Lake Cahuilla: Location and History

The Salton Sea formed from what was once the prehistoric Lake Cahuilla.
The Salton Sea formed from what was once the prehistoric Lake Cahuilla.

Lake Cahuilla is a prehistoric lake that spanned 2200 square miles over Northern Mexico and California. Other names for the lake are Lake LeConte or the Blake Sea. The lake formed in what is now known as the Salton Sea. Lake Cahuilla stretched all the way from Coachella Valley, the Imperial Valley, and all the way to Cerro Prieto. Most of the water from the lake was from the Colorado River and a bit from runoff. Eventually, the lake overflowed and ultimately drained into the Gulf of California.

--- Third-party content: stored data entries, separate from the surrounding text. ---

Relaxed structures: Hf3Zn2

Films of Hf3Zn2 with (110) faces were cut to different thicknesses. Each has the bulk's composition, and bare surfaces. The in-plane lattice was held at the bulk's, and all atoms relaxed.

Hf3Zn2 (P4/mmm), relaxed in PBEsol:
{"group": "P4/mmm", "cell": {"a": 3.222, "c": 17.529}, "sites": [["Hf", "1a", 0, 0, 0], ["Hf", "1d", 0.5, 0.5, 0.5], ["Hf", "2g", 0, 0, 0.1894], ["Hf", "2g", 0, 0, 0.3825], ["Zn", "2h", 0.5, 0.5, 0.0944], ["Zn", "2h", 0.5, 0.5, 0.2843]]}

The (110) surface of Hf3Zn2 (P4/mmm), 4.6 Å film, relaxed in r2SCAN:
20
Lattice="17.6282 0 0 0 4.5992 0 0 0 15.28" pbc="T T F"
Hf 0 2.3 6.427
Hf 3.263 2.3 6.422
Hf 14.365 2.3 6.422
Zn 1.643 0 6.539
Zn 4.931 0 6.465
Zn 12.697 0 6.465
Zn 15.986 0 6.539
Hf 6.629 2.3 6.624
Hf 10.999 2.3 6.624
Hf 8.814 0 6.701
Hf 8.814 2.3 8.579
Hf 6.629 0 8.656
Hf 10.999 0 8.656
Zn 1.643 2.3 8.741
Zn 15.986 2.3 8.741
Zn 4.931 2.3 8.815
Zn 12.697 2.3 8.815
Hf 0 0 8.853
Hf 3.263 0 8.858
Hf 14.365 0 8.858

The (110) surface of Hf3Zn2 (P4/mmm), 4.6 Å film, relaxed in PBEsol:
20
Lattice="17.5314 0 0 0 4.5568 0 0 0 15.28" pbc="T T F"
Hf 0 2.278 6.371
Zn 1.517 0 6.472
Zn 4.907 0 6.48
Zn 12.624 0 6.48
Zn 16.014 0 6.472
Hf 3.156 2.278 6.546
Hf 14.375 2.278 6.546
Hf 6.623 2.278 6.647
Hf 10.909 2.278 6.647
Hf 8.766 0 6.692
Hf 6.623 0 8.633
Hf 10.909 0 8.633
Hf 8.766 2.278 8.588
Hf 3.156 0 8.734
Hf 14.375 0 8.734
Zn 1.517 2.278 8.808
Zn 4.907 2.278 8.8
Zn 12.624 2.278 8.8
Zn 16.014 2.278 8.808
Hf 0 0 8.909

The (110) surface of Hf3Zn2 (P4/mmm), 6.8 Å film, relaxed in r2SCAN:
30
Lattice="17.6282 0 0 0 4.5992 0 0 0 17.56" pbc="T T F"
Zn 1.656 0 6.423
Zn 4.948 0 6.351
Zn 12.68 0 6.351
Zn 15.972 0 6.423
Hf 3.284 2.3 6.432
Hf 14.345 2.3 6.432
Hf 0 2.3 6.537
Hf 6.569 2.3 6.684
Hf 11.059 2.3 6.684
Hf 8.814 0 6.76
Hf 0 0 8.78
Hf 3.323 0 8.78
Hf 6.63 0 8.78
Hf 10.998 0 8.78
Hf 14.306 0 8.78
Zn 1.706 2.3 8.78
Zn 4.851 2.3 8.78
Hf 8.814 2.3 8.78
Zn 12.777 2.3 8.78
Zn 15.922 2.3 8.78
Hf 8.814 0 10.8
Hf 6.569 2.3 10.876
Hf 11.059 2.3 10.876
Hf 0 2.3 11.023
Zn 1.656 0 11.137
Zn 15.972 0 11.137
Hf 3.284 2.3 11.128
Hf 14.345 2.3 11.128
Zn 4.948 0 11.209
Zn 12.68 0 11.209

The (110) surface of Hf3Zn2 (P4/mmm), 6.8 Å film, relaxed in PBEsol:
30
Lattice="17.5314 0 0 0 4.5568 0 0 0 17.56" pbc="T T F"
Zn 1.651 0 6.423
Zn 4.936 0 6.351
Zn 12.596 0 6.351
Zn 15.881 0 6.423
Hf 3.282 2.278 6.5
Hf 14.249 2.278 6.5
Hf 0 2.278 6.586
Hf 6.565 2.278 6.696
Hf 10.966 2.278 6.696
Hf 8.766 0 6.801
Hf 0 0 8.78
Hf 3.303 0 8.78
Hf 6.588 0 8.78
Hf 10.944 0 8.78
Hf 14.228 0 8.78
Zn 1.692 2.278 8.78
Zn 4.86 2.278 8.78
Hf 8.766 2.278 8.78
Zn 12.672 2.278 8.78
Zn 15.839 2.278 8.78
Hf 8.766 0 10.759
Hf 6.565 2.278 10.864
Hf 10.966 2.278 10.864
Hf 0 2.278 10.974
Zn 1.651 0 11.137
Zn 15.881 0 11.137
Hf 3.282 2.278 11.06
Hf 14.249 2.278 11.06
Zn 4.936 0 11.209
Zn 12.596 0 11.209

The (110) surface of Hf3Zn2 (P4/mmm), 9.1 Å film, relaxed in r2SCAN:
40
Lattice="17.6282 0 0 0 4.5992 0 0 0 19.84" pbc="T T F"
Zn 1.605 0 6.362
Zn 4.95 0 6.38
Zn 12.678 0 6.38
Zn 16.023 0 6.362
Hf 0 2.3 6.444
Hf 3.255 2.3 6.421
Hf 14.374 2.3 6.421
Hf 8.814 0 6.682
Hf 6.55 2.3 6.662
Hf 11.078 2.3 6.662
Hf 0 0 8.736
Hf 3.305 0 8.689
Hf 14.323 0 8.689
Hf 8.814 2.3 8.728
Hf 6.711 0 8.778
Hf 10.917 0 8.778
Zn 1.662 2.3 8.799
Zn 15.966 2.3 8.799
Zn 4.911 2.3 8.856
Zn 12.718 2.3 8.856
Zn 1.662 0 11.041
Zn 4.911 0 10.984
Zn 12.718 0 10.984
Zn 15.966 0 11.041
Hf 8.814 0 11.112
Hf 0 2.3 11.104
Hf 6.711 2.3 11.062
Hf 10.917 2.3 11.062
Hf 3.305 2.3 11.151
Hf 14.323 2.3 11.151
Hf 6.55 0 13.178
Hf 11.078 0 13.178
Hf 8.814 2.3 13.158
Hf 0 0 13.396
Hf 3.255 0 13.419
Hf 14.374 0 13.419
Zn 1.605 2.3 13.478
Zn 4.95 2.3 13.46
Zn 12.678 2.3 13.46
Zn 16.023 2.3 13.478

The (110) surface of Hf3Zn2 (P4/mmm), 9.1 Å film, relaxed in PBEsol:
40
Lattice="17.5314 0 0 0 4.5568 0 0 0 19.84" pbc="T T F"
Zn 1.606 0 6.377
Zn 4.915 0 6.418
Zn 12.616 0 6.418
Zn 15.925 0 6.377
Hf 0 2.278 6.476
Hf 3.239 2.278 6.494
Hf 14.293 2.278 6.494
Hf 8.766 0 6.688
Hf 6.538 2.278 6.664
Hf 10.994 2.278 6.664
Hf 0 0 8.73
Hf 3.29 0 8.721
Hf 14.241 0 8.721
Hf 8.766 2.278 8.712
Hf 6.701 0 8.764
Hf 10.831 0 8.764
Zn 1.638 2.278 8.819
Zn 15.894 2.278 8.819
Zn 4.933 2.278 8.869
Zn 12.598 2.278 8.869
Zn 1.638 0 11.021
Zn 4.933 0 10.971
Zn 12.598 0 10.971
Zn 15.894 0 11.021
Hf 8.766 0 11.128
Hf 0 2.278 11.11
Hf 3.29 2.278 11.119
Hf 6.701 2.278 11.076
Hf 10.831 2.278 11.076
Hf 14.241 2.278 11.119
Hf 6.538 0 13.176
Hf 10.994 0 13.176
Hf 8.766 2.278 13.152
Hf 3.239 0 13.346
Hf 14.293 0 13.346
Hf 0 0 13.364
Zn 4.915 2.278 13.422
Zn 12.616 2.278 13.422
Zn 1.606 2.278 13.463
Zn 15.925 2.278 13.463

During its existence, Lake Cahuilla rose to heights of up to 39 feet during the Holocene. The lake reached even higher elevations of between 102 and 171 feet during the early stages of the Pleistocene. The Holocene is the current geological era. The Pleistocene epoch began approximately 11,700 years ago before the Holocene. Lake Cahuilla’s length was 100 miles with the highest width being 35 miles. At its maximum, the lake could hold 120 cubic meters of water. The uniqueness of the lake can be seen by examining the lake’s geology. The lake is formed at the point of convergence between the San Andreas tectonic system and that of the Gulf of California. This point of convergence has caused plenty of earthquakes and volcanic activity during the existence of the lake.

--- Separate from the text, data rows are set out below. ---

Relaxed structures from a DFT study of an adlayer of CH3O on Al-terminated Al3Ti(110)

They can include metastable forms and reference structures, such as a clean host or a free molecule. Learned potentials proposed many of the starting structures, and made any amorphous part.

A slab (Al66CH3OTi18), relaxed in rev-vdW-DF2 with the first 48 atoms held:
89
Lattice="10.842 0 0 -2.7105 12.9145 0 0 0 25" pbc="T T F"
Al 1.355 2.152 6
Al 4.066 2.152 6
Al 6.776 2.152 6
Al 9.487 2.152 6
Al -1.355 6.457 6
Al 1.355 6.457 6
Al 4.066 6.457 6
Al 6.776 6.457 6
Al -1.355 10.762 6
Al 1.355 10.762 6
Al 4.066 10.762 6
Al 6.776 10.762 6
Al 0 0 7.355
Ti 2.711 0 7.355
Al 5.421 0 7.355
Ti 8.132 0 7.355
Ti 0 4.305 7.355
Al 2.71 4.305 7.355
Ti 5.421 4.305 7.355
Al 8.132 4.305 7.355
Al 0 8.61 7.355
Ti 2.711 8.61 7.355
Al 5.421 8.61 7.355
Ti 8.131 8.61 7.355
Al 1.355 2.152 8.71
Al 4.066 2.152 8.71
Al 6.776 2.152 8.71
Al 9.487 2.152 8.71
Al -1.355 6.457 8.71
Al 1.355 6.457 8.71
Al 4.066 6.457 8.71
Al 6.776 6.457 8.71
Al -1.355 10.762 8.71
Al 1.355 10.762 8.71
Al 4.066 10.762 8.71
Al 6.776 10.762 8.71
Ti 0 0 10.066
Al 2.711 0 10.066
Ti 5.421 0 10.066
Al 8.132 0 10.066
Al 0 4.305 10.066
Ti 2.71 4.305 10.066
Al 5.421 4.305 10.066
Ti 8.132 4.305 10.066
Ti 0 8.61 10.066
Al 2.711 8.61 10.066
Ti 5.421 8.61 10.066
Al 8.131 8.61 10.066
Al 1.352 2.153 11.406
Al 4.064 2.155 11.41
Al 6.777 2.156 11.41
Al 9.49 2.155 11.407
Al -1.339 6.455 11.416
Al 1.339 6.455 11.417
Al 4.055 6.457 11.422
Al 6.787 6.457 11.422
Al -1.358 10.765 11.404
Al 1.357 10.765 11.403
Al 4.065 10.768 11.405
Al 6.777 10.768 11.405
Ti 8.132 0.01 12.781
Ti 0.001 4.295 12.781
Ti 5.421 4.296 12.777
Ti 2.719 8.635 12.775
Ti 8.124 8.632 12.776
Ti -0.001 12.909 12.791
Al 0 8.625 12.884
Al -0.001 0.007 12.957
Al 5.422 0.01 12.959
Al 2.718 4.303 12.963
Al 8.124 4.302 12.958
Al 5.421 8.627 12.965
Al 1.487 6.533 14.044
Al 9.357 6.533 14.044
Al 1.363 2.147 14.058
Al 9.482 2.146 14.058
Al 4.067 2.151 14.068
Al 6.773 2.151 14.068
Al 4.103 6.452 14.078
Al 6.739 6.452 14.076
Al -1.36 10.769 14.062
Al 1.36 10.768 14.06
Al 4.069 10.774 14.057
Al 6.774 10.774 14.057
O 0.001 5.95 15.054
C 0.003 5.396 16.396
H -0.891 4.769 16.52
H 0.902 4.777 16.52
H 0 6.216 17.128

A slab (Al66CH3OTi18), relaxed in rev-vdW-DF2 with the first 48 atoms held:
89
Lattice="10.842 0 0 -2.7105 12.9145 0 0 0 25" pbc="T T F"
Al 1.355 2.152 6
Al 4.066 2.152 6
Al 6.776 2.152 6
Al 9.487 2.152 6
Al -1.355 6.457 6
Al 1.355 6.457 6
Al 4.066 6.457 6
Al 6.776 6.457 6
Al -1.355 10.762 6
Al 1.355 10.762 6
Al 4.066 10.762 6
Al 6.776 10.762 6
Al 0 0 7.355
Ti 2.711 0 7.355
Al 5.421 0 7.355
Ti 8.132 0 7.355
Ti 0 4.305 7.355
Al 2.71 4.305 7.355
Ti 5.421 4.305 7.355
Al 8.132 4.305 7.355
Al 0 8.61 7.355
Ti 2.711 8.61 7.355
Al 5.421 8.61 7.355
Ti 8.131 8.61 7.355
Al 1.355 2.152 8.71
Al 4.066 2.152 8.71
Al 6.776 2.152 8.71
Al 9.487 2.152 8.71
Al -1.355 6.457 8.71
Al 1.355 6.457 8.71
Al 4.066 6.457 8.71
Al 6.776 6.457 8.71
Al -1.355 10.762 8.71
Al 1.355 10.762 8.71
Al 4.066 10.762 8.71
Al 6.776 10.762 8.71
Ti 0 0 10.066
Al 2.711 0 10.066
Ti 5.421 0 10.066
Al 8.132 0 10.066
Al 0 4.305 10.066
Ti 2.71 4.305 10.066
Al 5.421 4.305 10.066
Ti 8.132 4.305 10.066
Ti 0 8.61 10.066
Al 2.711 8.61 10.066
Ti 5.421 8.61 10.066
Al 8.131 8.61 10.066
Al 1.356 2.153 11.407
Al 4.061 2.155 11.405
Al 6.78 2.156 11.404
Al 9.487 2.153 11.407
Al 1.355 6.456 11.405
Al 4.066 6.455 11.405
Al 6.779 6.455 11.412
Al 9.483 6.455 11.411
Al -1.349 10.764 11.419
Al 1.368 10.773 11.42
Al 4.054 10.773 11.42
Al 6.77 10.763 11.418
Ti 2.71 8.577 12.729
Ti 2.702 0.011 12.769
Ti 8.139 0.012 12.769
Ti -0.002 4.305 12.783
Ti 5.421 4.289 12.793
Ti 8.132 8.609 12.785
Al 5.421 0.031 12.853
Al 0 0.007 12.962
Al 2.709 4.303 12.963
Al 8.133 4.31 12.963
Al 0.008 8.603 12.989
Al 5.413 8.603 12.989
Al 4.059 2.141 14.063
Al 6.784 2.143 14.061
Al 1.352 2.152 14.059
Al 9.487 2.154 14.059
Al 1.358 6.454 14.06
Al 4.064 6.453 14.06
Al 6.778 6.455 14.068
Al 9.483 6.456 14.066
Al -1.367 10.776 14.074
Al 1.312 10.794 14.101
Al 4.108 10.793 14.102
Al 6.788 10.775 14.074
O 2.709 10.872 15.383
H 2.745 12.777 16.27
C 2.71 11.714 16.562
H 1.794 11.52 17.137
H 3.589 11.47 17.172

A slab (Al66CH3OTi18), relaxed in rev-vdW-DF2 with the first 48 atoms held:
89
Lattice="10.842 0 0 -2.7105 12.9145 0 0 0 25" pbc="T T F"
Al 1.355 2.152 6
Al 4.066 2.152 6
Al 6.776 2.152 6
Al 9.487 2.152 6
Al -1.355 6.457 6
Al 1.355 6.457 6
Al 4.066 6.457 6
Al 6.776 6.457 6
Al -1.355 10.762 6
Al 1.355 10.762 6
Al 4.066 10.762 6
Al 6.776 10.762 6
Al 0 0 7.355
Ti 2.711 0 7.355
Al 5.421 0 7.355
Ti 8.132 0 7.355
Ti 0 4.305 7.355
Al 2.71 4.305 7.355
Ti 5.421 4.305 7.355
Al 8.132 4.305 7.355
Al 0 8.61 7.355
Ti 2.711 8.61 7.355
Al 5.421 8.61 7.355
Ti 8.131 8.61 7.355
Al 1.355 2.152 8.71
Al 4.066 2.152 8.71
Al 6.776 2.152 8.71
Al 9.487 2.152 8.71
Al -1.355 6.457 8.71
Al 1.355 6.457 8.71
Al 4.066 6.457 8.71
Al 6.776 6.457 8.71
Al -1.355 10.762 8.71
Al 1.355 10.762 8.71
Al 4.066 10.762 8.71
Al 6.776 10.762 8.71
Ti 0 0 10.066
Al 2.711 0 10.066
Ti 5.421 0 10.066
Al 8.132 0 10.066
Al 0 4.305 10.066
Ti 2.71 4.305 10.066
Al 5.421 4.305 10.066
Ti 8.132 4.305 10.066
Ti 0 8.61 10.066
Al 2.711 8.61 10.066
Ti 5.421 8.61 10.066
Al 8.131 8.61 10.066
Al 1.357 2.156 11.403
Al 4.065 2.159 11.405
Al 6.777 2.158 11.405
Al 9.484 2.155 11.404
Al 1.354 6.46 11.41
Al 4.066 6.46 11.41
Al 6.779 6.459 11.407
Al 9.484 6.458 11.406
Al -1.372 10.76 11.418
Al 1.345 10.762 11.422
Al 4.076 10.762 11.422
Al 6.793 10.76 11.417
Ti 2.719 0.025 12.774
Ti 8.123 0.023 12.775
Ti -0.001 4.299 12.791
Ti 5.421 4.315 12.781
Ti 2.711 8.602 12.778
Ti 8.132 8.596 12.776
Al 0 0.016 12.882
Al 5.421 0.018 12.964
Al 2.711 4.315 12.959
Al 8.13 4.312 12.957
Al 0.006 8.609 12.965
Al 5.415 8.609 12.96
Al -1.228 10.839 14.048
Al 6.65 10.839 14.047
Al 1.36 2.158 14.061
Al 4.068 2.165 14.057
Al 6.773 2.165 14.057
Al 9.482 2.159 14.062
Al -1.348 6.452 14.059
Al 1.357 6.457 14.068
Al 4.062 6.457 14.068
Al 6.771 6.452 14.059
Al 1.391 10.759 14.078
Al 4.029 10.76 14.077
O 8.131 10.291 15.081
C 8.131 9.752 16.428
H -1.815 9.129 16.559
H 7.234 9.131 16.559
H 8.132 10.58 17.151

A slab (Al66CH3OTi18), relaxed in rev-vdW-DF2 with the first 48 atoms held:
89
Lattice="10.842 0 0 -2.7105 12.9145 0 0 0 25" pbc="T T F"
Al 1.355 2.152 6
Al 4.066 2.152 6
Al 6.776 2.152 6
Al 9.487 2.152 6
Al -1.355 6.457 6
Al 1.355 6.457 6
Al 4.066 6.457 6
Al 6.776 6.457 6
Al -1.355 10.762 6
Al 1.355 10.762 6
Al 4.066 10.762 6
Al 6.776 10.762 6
Al 0 0 7.355
Ti 2.711 0 7.355
Al 5.421 0 7.355
Ti 8.132 0 7.355
Ti 0 4.305 7.355
Al 2.71 4.305 7.355
Ti 5.421 4.305 7.355
Al 8.132 4.305 7.355
Al 0 8.61 7.355
Ti 2.711 8.61 7.355
Al 5.421 8.61 7.355
Ti 8.131 8.61 7.355
Al 1.355 2.152 8.71
Al 4.066 2.152 8.71
Al 6.776 2.152 8.71
Al 9.487 2.152 8.71
Al -1.355 6.457 8.71
Al 1.355 6.457 8.71
Al 4.066 6.457 8.71
Al 6.776 6.457 8.71
Al -1.355 10.762 8.71
Al 1.355 10.762 8.71
Al 4.066 10.762 8.71
Al 6.776 10.762 8.71
Ti 0 0 10.066
Al 2.711 0 10.066
Ti 5.421 0 10.066
Al 8.132 0 10.066
Al 0 4.305 10.066
Ti 2.71 4.305 10.066
Al 5.421 4.305 10.066
Ti 8.132 4.305 10.066
Ti 0 8.61 10.066
Al 2.711 8.61 10.066
Ti 5.421 8.61 10.066
Al 8.131 8.61 10.066
Al 1.356 2.153 11.407
Al 4.062 2.155 11.405
Al 6.78 2.155 11.404
Al 9.487 2.153 11.407
Al 1.356 6.456 11.405
Al 4.066 6.455 11.405
Al 6.779 6.454 11.412
Al 9.483 6.455 11.411
Al -1.349 10.764 11.419
Al 1.368 10.773 11.42
Al 4.054 10.773 11.42
Al 6.77 10.763 11.418
Ti 2.711 8.576 12.729
Ti 2.703 0.011 12.77
Ti 8.14 0.012 12.769
Ti -0.001 4.305 12.783
Ti 5.422 4.289 12.793
Ti 8.132 8.608 12.785
Al 5.422 0.031 12.853
Al 0 0.007 12.962
Al 2.709 4.303 12.963
Al 8.133 4.309 12.964
Al 0.008 8.602 12.989
Al 5.413 8.603 12.989
Al 4.059 2.141 14.063
Al 6.785 2.142 14.061
Al 1.353 2.151 14.059
Al 9.488 2.153 14.059
Al 1.358 6.453 14.06
Al 4.064 6.452 14.06
Al 6.779 6.455 14.068
Al 9.483 6.456 14.066
Al -1.366 10.775 14.074
Al 1.314 10.792 14.101
Al 4.109 10.792 14.102
Al 6.789 10.775 14.074
O 2.712 10.871 15.382
H 2.634 12.77 16.278
C 2.712 11.708 16.565
H 3.647 11.544 17.118
H 1.856 11.432 17.195

A slab (Al66C4H12O4Ti18), relaxed in rev-vdW-DF2 with the first 48 atoms held:
104
Lattice="10.842 0 0 -2.7105 12.9145 0 0 0 25" pbc="T T F"
Al 1.355 2.152 6
Al 4.066 2.152 6
Al 6.776 2.152 6
Al 9.487 2.152 6
Al -1.355 6.457 6
Al 1.355 6.457 6
Al 4.066 6.457 6
Al 6.776 6.457 6
Al -1.355 10.762 6
Al 1.355 10.762 6
Al 4.066 10.762 6
Al 6.776 10.762 6
Al 0 0 7.355
Ti 2.711 0 7.355
Al 5.421 0 7.355
Ti 8.132 0 7.355
Ti 0 4.305 7.355
Al 2.71 4.305 7.355
Ti 5.421 4.305 7.355
Al 8.132 4.305 7.355
Al 0 8.61 7.355
Ti 2.711 8.61 7.355
Al 5.421 8.61 7.355
Ti 8.131 8.61 7.355
Al 1.355 2.152 8.71
Al 4.066 2.152 8.71
Al 6.776 2.152 8.71
Al 9.487 2.152 8.71
Al -1.355 6.457 8.71
Al 1.355 6.457 8.71
Al 4.066 6.457 8.71
Al 6.776 6.457 8.71
Al -1.355 10.762 8.71
Al 1.355 10.762 8.71
Al 4.066 10.762 8.71
Al 6.776 10.762 8.71
Ti 0 0 10.066
Al 2.711 0 10.066
Ti 5.421 0 10.066
Al 8.132 0 10.066
Al 0 4.305 10.066
Ti 2.71 4.305 10.066
Al 5.421 4.305 10.066
Ti 8.132 4.305 10.066
Ti 0 8.61 10.066
Al 2.711 8.61 10.066
Ti 5.421 8.61 10.066
Al 8.131 8.61 10.066
Al 1.345 2.138 11.403
Al 4.074 2.139 11.402
Al 6.766 2.138 11.403
Al 9.495 2.139 11.402
Al -1.356 6.457 11.449
Al 1.355 6.457 11.45
Al 4.065 6.457 11.449
Al 6.776 6.457 11.45
Al -1.365 10.775 11.404
Al 1.364 10.775 11.403
Al 4.056 10.775 11.404
Al 6.785 10.775 11.403
Ti -0.001 4.272 12.723
Ti 5.42 4.272 12.723
Ti 2.71 8.641 12.724
Ti 8.131 8.641 12.724
Ti 2.71 -0.001 12.81
Ti 8.131 -0.001 12.81
Al 2.71 4.217 12.861
Al 8.131 4.217 12.862
Al -0.001 8.695 12.863
Al 5.42 8.695 12.863
Al -2.71 12.913 12.963
Al 2.711 12.913 12.963
Al 1.342 2.163 14.068
Al 4.079 2.159 14.066
Al 6.763 2.162 14.068
Al 9.5 2.159 14.066
Al -1.368 10.75 14.069
Al 4.053 10.75 14.069
Al 1.368 10.753 14.066
Al 6.789 10.753 14.066
Al -1.354 6.456 14.19
Al 1.357 6.455 14.19
Al 4.067 6.456 14.19
Al 6.778 6.455 14.19
O 2.711 6.164 15.447
O 8.132 6.164 15.447
O 0.001 6.74 15.447
O 5.422 6.741 15.447
H 3.053 4.214 16.13
H 8.464 4.211 16.126
H 0.335 8.686 16.144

Threats to the lake came mostly from natural causes during its existence. Most notably is the threat that led to its disappearance, that is, tectonic plates shifting. This shifting of the plates most likely caused earthquakes and other kinds of movements that led to the lake’s ultimate disappearance, that is, Lake Cahuilla’s overflow near the Cerro Prieto and eventually into the bigger Gulf of California.

Human activities also affected the lake. In the period between 1905 and 1907, an accident occurred that led to the formation of the Slaton Sea close to Lake Cahuilla’s lower basin. Human intervention saw to it that the Slaton Sea did not become as big as Lake Cahuilla itself. Instead, the bed of the Slaton Sea, after its disappearance, was used for farming to this day.


Currently, the climate is characterized by spells of dryness and hotness during the summer. Usually, the region’s temperature ranges between 10°C and 35°C. Sometimes, high temperatures of up to 51°C although wetter conditions are experienced by the mountains to the west of the Cahuilla region. Precipitation quantities and evaporation rates reach up to 2.5 inches per year and 71 inches per year respectively. Climate during the Pleistocene era is harder to determine.


The basin of the lake has been important to tourism in a number of ways. For example, archaeology sites have been found on the shores of the prehistoric lake. Remains of past species of fish, evidence of settlements by the natives of the regions, and works of pottery have been found that all show the ways of life of the civilization that lived close to the lake. All of these contribute to the tourism of the region. The Algodones Dunes that have been formed on the edges of the prehistoric lake also contribute to the area’s tourism.